[Task]: According to the forum thread on Windows, Unicode file names and C++, which Windows-specific APIs will the application have to use as a replacement for fork() + exec*()?

Windows, Unicode file names and C++

asdf

I have an old C++ command-line application, originally POSIX-only, which I want to port to Windows. The application:

Uses char* and std::string everywhere, not wchar_t* or std::wstring. It also uses a regular main (main(int argv, char** argv)).
Reads argv directly instead of calling GetCommandLineW().
Uses the standard C++ APIs (ifstream, ofstream) to access files, sometimes also the C APIs. I've already made sure that files are always opened in binary mode. This is an application which reads from file or stdin, transforms the contents and writes to file or stdout.
Will not have to use any Windows-specific APIs except _spawn* as a replacement for fork() + exec*().

Will my application be able to handle Unicode in file names correctly? Or will it behave differently than expected?

_{Or to put it another way: If I'm Doing It Wrong™ consistently, will Windows magically do the right thing?}

Gąska

@asdf As long as you don't have any non-English characters anywhere, you should be good.

Serious answer: either use WinAPI, or change all strings and streams to wstrings and wstreams and pray for it to work for you.

skotl

@asdf Unlikely without switching away from char * for anything that handles a filename.

[Data section]:
{"formula": "Cd3HgSe2Te2", "sg": "Amm2", "xc": "r2SCAN", "volume [Å3/atom]": 32.1}
{"formula": "Y4InGaN2", "sg": "P-6m2", "xc": "r2SCAN", "volume [Å3/atom]": 20.5}
{"formula": "CoCu4Sn7", "sg": "Cmm2", "xc": "PBEsol", "volume [Å3/atom]": 19.0}
{"formula": "KCN", "sg": "R3m", "xc": "PBEsol", "volume [Å3/atom]": 18.7}
{"formula": "MgVIr4Ga2", "sg": "P4/mmm", "xc": "LDA", "volume [Å3/atom]": 13.5}
{"formula": "Zr4HfCrN6", "sg": "C2/m", "xc": "HSE06", "volume [Å3/atom]": 12.8}
{"formula": "K2NiF4-type Ca2GeO4", "sg": "I4/mmm", "case": "+1.5% biaxial strain in the (001) plane", "xc": "revTPSS", "volume [Å3/atom]": 12.1, "observed": "unstrained Ca2GeO4 (Pnma): volume 14.46 Å³/atom (295 K, diffraction)"}
{"formula": "Cd4SnS5", "sg": "R-3m", "xc": "PBEsol", "volume [Å3/atom]": 20.5}
{"formula": "YInRu2O7", "sg": "Imma", "xc": "PBEsol", "remark": "not the ground state; doubtful", "volume [Å3/atom]": 11.4}
{"formula": "Ag9Cu", "sg": "C2/m", "case": "at 16 GPa", "xc": "GFN1-xTB (tight binding)", "volume [Å3/atom]": 16.6}
{"formula": "Ba8Cu3Au3Zn2", "sg": "Fmm2", "case": "Fmm2 order with 100% unlike pairs", "xc": "PBEsol", "volume [Å3/atom]": 32.0}
{"formula": "CaO", "case": "-1.2% uniaxial strain along [110]", "xc": "PBEsol", "volume [Å3/atom]": 13.5, "observed": "unstrained CaO (Fm-3m): volume 13.94 Å³/atom (298 K, diffraction)"}
{"formula": "Cs2PdMgBr6", "sg": "I4/mmm", "xc": "PBEsol", "volume [Å3/atom]": 31.4}
{"formula": "Nb3VO8", "sg": "Pmmm", "case": "-0.8% uniaxial strain along [100]", "xc": "r2SCAN", "volume [Å3/atom]": 11.5}
{"formula": "cubic perovskite SrSiO3", "xc": "HSE06", "volume [Å3/atom]": 9.7, "observed": "SrSiO3 (C2/c): volume 14.87 Å³/atom (293 K, diffraction)"}
{"formula": "Ti4NbMo3Fe4", "sg": "P2/m", "case": "at 16 GPa", "xc": "PBEsol", "volume [Å3/atom]": 13.4}
{"formula": "W2Si3Ge", "sg": "Amm2", "xc": "r2SCAN", "volume [Å3/atom]": 14.1}
{"formula": "POF", "sg": "P2_1", "case": "+1.2% uniaxial strain along [001]", "xc": "LDA", "volume [Å3/atom]": 14.4}
{"formula": "Mg2SnS4", "sg": "Fd-3m", "xc": "r2SCAN", "volume [Å3/atom]": 21.1}
{"formula": "TlGaSSe", "sg": "P6_3mc", "case": "+1.2% uniaxial strain along [11-20]", "xc": "HSE06+D3", "volume [Å3/atom]": 26.3}
{"formula": "Pt7Ag", "sg": "Fm-3m", "xc": "PET-OMat-S (machine-learned potential)", "volume [Å3/atom]": 15.7}
{"formula": "ZrMo2Se8", "sg": "P-3m1", "xc": "r2SCAN+D3(BJ)", "volume [Å3/atom]": 28.5}
{"formula": "Hf2WS2Se4", "sg": "P3m1", "case": "+1.2% uniaxial strain along [1-100]", "xc": "rev-vdW-DF2", "volume [Å3/atom]": 23.1}
{"formula": "Sn4TeS7", "sg": "P3m1", "case": "+3% biaxial strain in the (0001) plane", "xc": "LDA", "volume [Å3/atom]": 23.2}
{"formula": "Ta3HfO8", "sg": "I4/mmm", "xc": "PBEsol", "volume [Å3/atom]": 10.3}
{"formula": "LiNbIrAl", "sg": "P-42m", "xc": "HSE06", "volume [Å3/atom]": 14.6}
{"formula": "Te2Se", "sg": "P63mc", "xc": "r2SCAN+rVV10", "volume [Å3/atom]": 30.5}
{"formula": "L12 ScIr3", "sg": "Pm-3m", "xc": "TM", "volume [Å3/atom]": 14.9}
{"formula": "MnAg5Al", "sg": "P4/mmm", "xc": "HSE06", "volume [Å3/atom]": 18.4}
{"formula": "LuZnPO", "sg": "R-3m", "case": "+1.2% uniaxial strain along [0001]", "xc": "MACE-MPA-0 (machine-learned potential)", "volume [Å3/atom]": 16.1}
{"formula": "Ti6Al2O", "sg": "Fm-3m", "xc": "MS-B86bl", "volume [Å3/atom]": 15.2}
{"formula": "PdCu3Au", "sg": "Cm", "case": "at 12 GPa", "xc": "EAM (force field)", "volume [Å3/atom]": 12.4}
Computed values

Task: estimate the r²SCAN+rVV10 result for the clean Al(110) surface after uptake of 6.7 H atoms/nm² (cell area 0.90 nm²) (remark: a rebuilt layer, which a real surface needn't reach; from a provisional projection).
Answer: ICOHP_avg,before of retained Al–Al back bonds for surface Al that ends up bonded to 1 added H -2.07 eV and bond-averaged ICOHP for intact back bonds from surface Al with 1 added H to neighboring Al, after modification -1.93 eV

Task: estimate the r²SCAN+rVV10 result for fluorinated (0001)-oriented α-phase Al2O3 with 15.3 bridging F nm⁻², loaded with 2.9 HF nm⁻² (cell area 1.37 nm²) (remark: a rebuilt layer, which a real surface needn't reach; from a provisional projection).
Answer: ICOHP before modification, averaged over the intact back bonds between Al and lifted surface O bound to 2 added H -4.21 eV and average ICOHP of the intact O–Al back bonds after modification for a lifted surface O atom bonded to 2 added H -4.78 eV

First-principles data

Ba2TiRuO6 (No. 225), +4.5% shear, axes [110] and [001] | MACE-MPA-0 (machine-learned potential) | energy relative to the unstrained cell 7.721 meV/atom | shear stress 4.162 GPa
SnO, 2D sheet, uniaxial strain εxx = +1%, x ∥ shortest lattice vector | LDA | calculated smallest direct gap 3.156 eV
Sn8C7Ge (No. 156), (0001)-plane biaxial strain: +0.8% | rev-vdW-DF2 | volume 17.8 Å³ per atom
Ag3CuIn8 (No. 21), -2.4% axial strain in the [100] direction | r²SCAN | lattice constant a 5.451 Å | lattice constant b 9.549 Å | lattice constant c 9.942 Å | density 8.380 g/cm³ | mean distance to the nearest neighbour 2.846 Å | shortest distance from Cu to its first shell of neighbours 2.725 Å
Y2O3 (No. 167), (0001) biaxial strain, ε∥ = +1.5%, ε⊥ = 0 | GGA-PBE (remark: doubtful) | hole mass (harmonic mean over directions) 2.407 m_e
CuBiNF (P3m1) | rev-vdW-DF2 | hole mass (harmonic mean over directions) 2.261 m_e
GaS, 2D sheet | HSE | ionization potential 6.77 eV
ScFeGe (No. 189), (10-10)-plane biaxial strain: +0.5% | GGA-PBE | calculated band gap 0.00 eV
Ga3AsSb2 (No. 119), uniaxial ε_[001] = +2.4%, ε⊥ = 0 | r²SCAN (remark: doubtful: differences from other cells or methods may come from unequal k-meshes, smearings or other settings; without LO-TO splitting) | top optical phonon 237 cm⁻¹
FePdCo2 (No. 139), (001)-plane biaxial strain: +2.4% | GGA-PBEsol | calculated band gap 0.00 eV
Nb3SnS8, 2D sheet | LDA | density of states within about 0.2 eV of the Fermi level 0.478 states/eV per atom
low cristobalite (SiO2) | GGA-PBEsol (remark: doubtful) | volume 14.6 Å³ per atom [expt.: volume = 14.40 Å³/atom (338 K, diffraction)]
Mo2Ta2Se3Te5, 2D sheet, same cell size and shape as Mo2V2Se3Te5 | PBE+D3(BJ) (remark: doubtful) | work function 4.56 eV
CdCl2 (No. 186) | HSE | calculated band gap 4.94 eV [expt.: CdCl2 (phase not stated): band gap = 6.7 eV (35 K, approximate, onset of interband transition above exciton peak, reflectance)]
MnFePtNi (No. 47) | GGA-PBEsol | density of states within about 0.4 eV of the Fermi level 0.903 states/eV per atom | largest spin moment on one atom 3.013 μB
Sn2Pb2CGe3 (R3m) | r²SCAN | density of states within about 0.2 eV of the Fermi level 0.146 states/eV per atom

First-principles data

## CsICl2 [R-3m]
r2SCAN+rVV10 results
bulk modulus: 16 GPa

## Al18W2Mg3 [Fd-3m]
r2SCAN results
bulk modulus: 100 GPa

Computed values

PbCl$_2$, 2D sheet, on the lattice of PbBr2
functional: GGA-PBE
computed smallest direct gap: 3.714 eV

ordered SnSe$_{0.5}$Te$_{0.5}$ (P4/mmm, No. 123), on the lattice of Ge2SeTe
functional: HSEsol
computed band gap: 0.00 eV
{"formula": "BaHgO2", "sg": "R-3m", "xc": "r²SCAN+rVV10", "enthalpy of formation [eV atom⁻¹]": -1.80}
{"formula": "U2Cd3Cl12", "sg": "No. 147", "xc": "r²SCAN+rVV10", "average volume per atom [Å³ per atom]": 23.1}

V substituting for Nb in NbSiAs (P4/nmm) (1 in 8) was studied in PET-OMat-S (machine-learned potential), where its substitution energy equals 0.6 eV.
Within DFT-PBEsol, a (111) film of Ta (about 10 Å thick) is found to have a density of states within about 0.2 eV of the Fermi level of 1.251 states/eV per atom.
Bi on the vanadium site in MoS₄V (P6̄m2, hexagonal) (1-in-4 replacement) was studied in PBE+D3(BJ), where its lattice constant a equals 3.227 Å, its lattice constant c equals 11.86 Å, its mean distance from the doped site to its 6 nearest neighbours equals 2.622 Å and its change in volume per atom equals 5.806 %.
Within MACE-MPA-0 (machine-learned potential), Al₂GaInO₆ (Cm, monoclinic) is found to have a volume of 11 Å³/atom.
Within DFT (LDA), a (100) slab of dimanganese antimonide (P4/nmm, tetragonal) (thickness t = 7.7 Å) (remark: not the ground state; doubtful: the cells may differ in a second way, such as a distortion that only some of them made, so their differences needn't come from the stated change) is found to have a magnetic moment of 1.8 μB/atom.
A neutral Be vacancy defect (site 1 of 3) in Be₁₂Pt (I4/mmm, tetragonal) (52-atom supercell, Pt-rich conditions) was studied in MACE-MPA-0 (machine-learned potential), where its formation energy equals 0.3 eV.
A (101̄0) slab of hexagonal Laves phase Os₂Zr (thickness t = 13.4 Å) was studied in DFT (LDA), where its density of states within about 0.2 eV of the Fermi level equals 1.134 states/eV per atom.
A (100) slab of CoFe₃ (Pmma, orthorhombic) (thickness t = 5.9 Å) was studied in DFT-PBEsol, where its work function equals 5.0 eV.
Within r2SCAN+SOC, a (010) slab of VW₃ (Cmmm, orthorhombic) (thickness t = 6.7 Å) (remark: doubtful: it includes the strain energy of another functional's geometry) is found to have a surface energy of 3.5 J/m2.
A (010) slab of wolframite-type scandium orthotantalate (thickness t = 17.0 Å) was studied in B3LYP, where its calculated smallest direct gap equals 5.990 eV.
The (001) surface of KF (Fm-3m) (16.3 Å film) was studied in PBE+D4, where its surface energy equals 0.2 J/m2.
Within rev-vdW-DF2, a (001) slab of HfN₃Zr₂ (I4/mmm, tetragonal) (thickness t = 13.7 Å) is found to have a density of states within about 0.2 eV of the Fermi level of 0.377 states/eV per atom.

First-principles data

Compound, Symmetry, Method, Computed E_gap [eV], measured
calcium titanium oxide (CaTiO₃), R3c, SCAN0, 5.5, "CaTiO3 (perovskite, Pnma): band gap = 3.49 eV (commercial sample)"
Zr₄InO₂S, P6̄m2, r2SCAN meta-GGA, 0.0, -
DFT results

* K₃Cd₂SbO₆ (C2/m, #12): r2SCAN meta-GGA bulk modulus 90 GPa
* CoNbO₄ (C2/m, #12), temperature: 300: Boltzmann equation in the hybrid HSE06 mean lattice thermal conductivity at 300 K by the Boltzmann equation in HSE06 28.12 W/(m K), lattice thermal conductivity in its worst direction at 300 K by the Boltzmann equation in HSE06 23.67 W/(m K), ratio of the best direction's lattice thermal conductivity to the worst's at 300 K by the Boltzmann equation in HSE06 1.47, mean width of the phonons, as a share of their frequency, at 300 K by the Boltzmann equation in HSE06 0.77 %, share of the lattice thermal conductivity that is tunnelling between modes at 300 K by the Boltzmann equation in HSE06 1.04 %
* hollandite KRu₄O₈, compare: elements: DFT-LDA volume in LDA 11.09 Å³ per atom, formation energy in LDA -1.401 eV per atom, largest moment on an atom in LDA 0.00 μB [observed: volume = 11.75 Å³/atom (diffraction)]
* YPt₂Sn (P6₃/mmc, #194): r2SCAN meta-GGA net moment 0.0 μB per atom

crystal & space group & system & method & remark & calculated energy gap [eV] & experiment \\
\hline
trigonal HfSSe & P3m1 & - & HSE06 & - & 1.25 & - \\
monoclinic InTaN$_{2}$O & C2/m & external pressure of 12 GPa & r²SCAN & - & 1.01 & - \\
diopside (calcium magnesium metasilicate) & - & - & PBE0@PBE & - & 7.81 & - \\
orthorhombic MoMn$_{5}$Ir$_{2}$ & Amm2 & under biaxial strain of -0.8% in the (010) plane & GGA-PBE & - & 0.00 & - \\
trigonal Sc$_{2}$InGaO$_{6}$ & P$\bar{3}$m1 & +3% [11$\bar{2}$0] uniaxial strain & HSE06 & - & 3.51 & - \\
monoclinic ZrSi$_{2}$O$_{6}$ & C2 & in the GeSi$_{2}$O$_{6}$ lattice & GGA-PBE & - & 5.30 & - \\
tetragonal Na$_{3}$NbO$_{8}$ & I$\bar{4}$2m & under biaxial strain of -2% in the (001) plane & HSE06@PBE & doubtful: the step to a band edge, which was taken from another method's bands, may not hold here & 5.12 & - \\
cuprite dicopper oxide & - & under biaxial strain of +2.4% in the (110) plane, other dimensions fixed & LDA & - & 0.33 & unstrained Cu2O (cuprite, Pn-3m): band gap 2.1 eV \\
trigonal Al$_{2}$PAs & P3m1 & ε = -3% along [0001], all other strain components zero & GW (G0W0 from PBE) & - & 2.30 & - \\
tetragonal Mo$_{2}$Pt$_{2}$Cu & I4mm & - & GGA-PBE & - & 0.00 & - \\
orthorhombic palladium ditelluride (PdTe$_{2}$) & Pbca & external pressure of 1 GPa & HSEsol & - & 0.00 & PdTe2 (C6, P-3m1) at ambient pressure: band gap 0 eV (a metal, no gap) \\
trigonal KNaCl$_{2}$ & P$\bar{3}$m1 & under biaxial strain of +1.5% in the (0001) plane & GGA-PBEsol & - & 4.73 & - \\
hexagonal InGaS$_{2}$ & P$\bar{6}$m2 & in the InGaSe$_{2}$ lattice & HSE06@PBE & - & 1.18 & - \\
FePd & R-3m & -3% biaxial strain in the (10-10) plane, other dimensions held & WC & - & 0.00 & - \\
rhombohedral Mo$_{2}$CrN$_{3}$ & R$\bar{3}$ & - & GGA-PBE & - & 0.00 & - \\
thiospinel CuV$_{2}$S$_{4}$ & - & external pressure of 6 GPa & HSEsol & - & 0.00 & CuV2S4 (spinel, Fd-3m) at ambient pressure: band gap 0 eV (a metal, no gap) \\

[Written solution]: _spawn*